Exercise details: In the forum post about the "radusage" table, which index does the query plan use once the datetime condition is added to the search?

═════ Page extract

17 March 2001, 14:37:00

perhaps the db gawds can explain this....

# \d radusage
          Table "radusage"
 Attribute |    Type     | Modifier
-----------+-------------+----------
 datetime  | timestamp   | not null
 account   | varchar(64) |
 usage     | integer     |
 sent      | integer     |
 recv      | integer     |
 ip        | bigint      |
 host      | bigint      |
 port      | smallint    |
Indices: idxradaccount,
         idxraddate,
         idxradoid

# \d idxradaccount
  Index "idxradaccount"
 Attribute |    Type
-----------+-------------
 account   | varchar(64)
btree

# \d idxraddate
  Index "idxraddate"
 Attribute |   Type
-----------+-----------
 datetime  | timestamp
btree

# explain select * from radusage where account = 'someuser';
NOTICE:  QUERY PLAN:

Seq Scan on radusage  (cost=0.00..13870.80 rows=5674 width=50)

and if i add in datetime (without effectively changing the semantic
meaning of the search)

# explain select * from radusage where account = 'someuser' and datetime >
'1900-01-01';
NOTICE:  QUERY PLAN:

Index Scan using idxradaccount on radusage  (cost=0.00..15295.37 rows=5668
width=50)

══════════
═════ Dataset extract

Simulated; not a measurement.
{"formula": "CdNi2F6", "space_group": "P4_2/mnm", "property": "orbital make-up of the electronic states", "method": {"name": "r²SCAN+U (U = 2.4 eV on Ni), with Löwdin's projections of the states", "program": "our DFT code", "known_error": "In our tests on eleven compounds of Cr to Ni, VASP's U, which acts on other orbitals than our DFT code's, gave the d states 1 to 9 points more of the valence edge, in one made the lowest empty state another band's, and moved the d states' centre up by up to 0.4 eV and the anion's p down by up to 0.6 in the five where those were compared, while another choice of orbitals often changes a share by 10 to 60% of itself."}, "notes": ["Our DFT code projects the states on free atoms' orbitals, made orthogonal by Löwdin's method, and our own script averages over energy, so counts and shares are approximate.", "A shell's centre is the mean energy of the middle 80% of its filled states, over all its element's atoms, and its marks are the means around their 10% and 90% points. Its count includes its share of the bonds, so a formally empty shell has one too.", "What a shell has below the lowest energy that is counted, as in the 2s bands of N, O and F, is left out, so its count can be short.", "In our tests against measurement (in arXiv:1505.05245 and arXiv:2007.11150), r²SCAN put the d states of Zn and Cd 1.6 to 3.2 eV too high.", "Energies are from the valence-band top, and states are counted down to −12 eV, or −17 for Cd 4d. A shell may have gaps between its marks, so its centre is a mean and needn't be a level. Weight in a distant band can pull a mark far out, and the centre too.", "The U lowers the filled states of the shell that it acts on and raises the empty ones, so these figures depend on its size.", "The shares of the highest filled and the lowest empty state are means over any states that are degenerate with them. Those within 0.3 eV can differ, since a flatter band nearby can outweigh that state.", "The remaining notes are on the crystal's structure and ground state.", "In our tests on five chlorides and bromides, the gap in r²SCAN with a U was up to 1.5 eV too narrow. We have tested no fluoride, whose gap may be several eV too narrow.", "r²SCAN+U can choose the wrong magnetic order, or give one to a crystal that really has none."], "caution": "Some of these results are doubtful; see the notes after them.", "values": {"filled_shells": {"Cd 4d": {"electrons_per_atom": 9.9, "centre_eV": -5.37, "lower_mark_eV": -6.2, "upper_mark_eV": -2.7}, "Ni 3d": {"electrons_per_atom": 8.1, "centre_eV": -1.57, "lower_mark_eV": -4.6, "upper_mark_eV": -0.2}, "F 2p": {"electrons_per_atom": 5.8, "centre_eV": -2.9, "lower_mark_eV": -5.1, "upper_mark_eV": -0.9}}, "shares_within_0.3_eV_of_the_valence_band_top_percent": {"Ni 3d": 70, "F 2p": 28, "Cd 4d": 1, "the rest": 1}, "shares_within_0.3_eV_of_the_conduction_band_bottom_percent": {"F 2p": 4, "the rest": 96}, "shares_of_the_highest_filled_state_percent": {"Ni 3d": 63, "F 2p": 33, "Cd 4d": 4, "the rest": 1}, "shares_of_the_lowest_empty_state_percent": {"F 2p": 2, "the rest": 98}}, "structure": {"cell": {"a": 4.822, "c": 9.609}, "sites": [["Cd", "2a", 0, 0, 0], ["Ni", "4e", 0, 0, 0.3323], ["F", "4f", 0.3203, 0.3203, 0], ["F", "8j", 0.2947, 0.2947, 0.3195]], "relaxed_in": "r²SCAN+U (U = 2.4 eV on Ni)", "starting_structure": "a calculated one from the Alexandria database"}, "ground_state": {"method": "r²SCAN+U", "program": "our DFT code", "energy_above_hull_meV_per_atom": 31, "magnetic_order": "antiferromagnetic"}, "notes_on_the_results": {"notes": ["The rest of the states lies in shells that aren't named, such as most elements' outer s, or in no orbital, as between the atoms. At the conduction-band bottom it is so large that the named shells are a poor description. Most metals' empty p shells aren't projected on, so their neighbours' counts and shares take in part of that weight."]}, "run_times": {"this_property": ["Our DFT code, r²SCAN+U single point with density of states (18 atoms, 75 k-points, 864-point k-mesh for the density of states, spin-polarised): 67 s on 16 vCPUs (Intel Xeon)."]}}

══════════

Task response: idxradaccount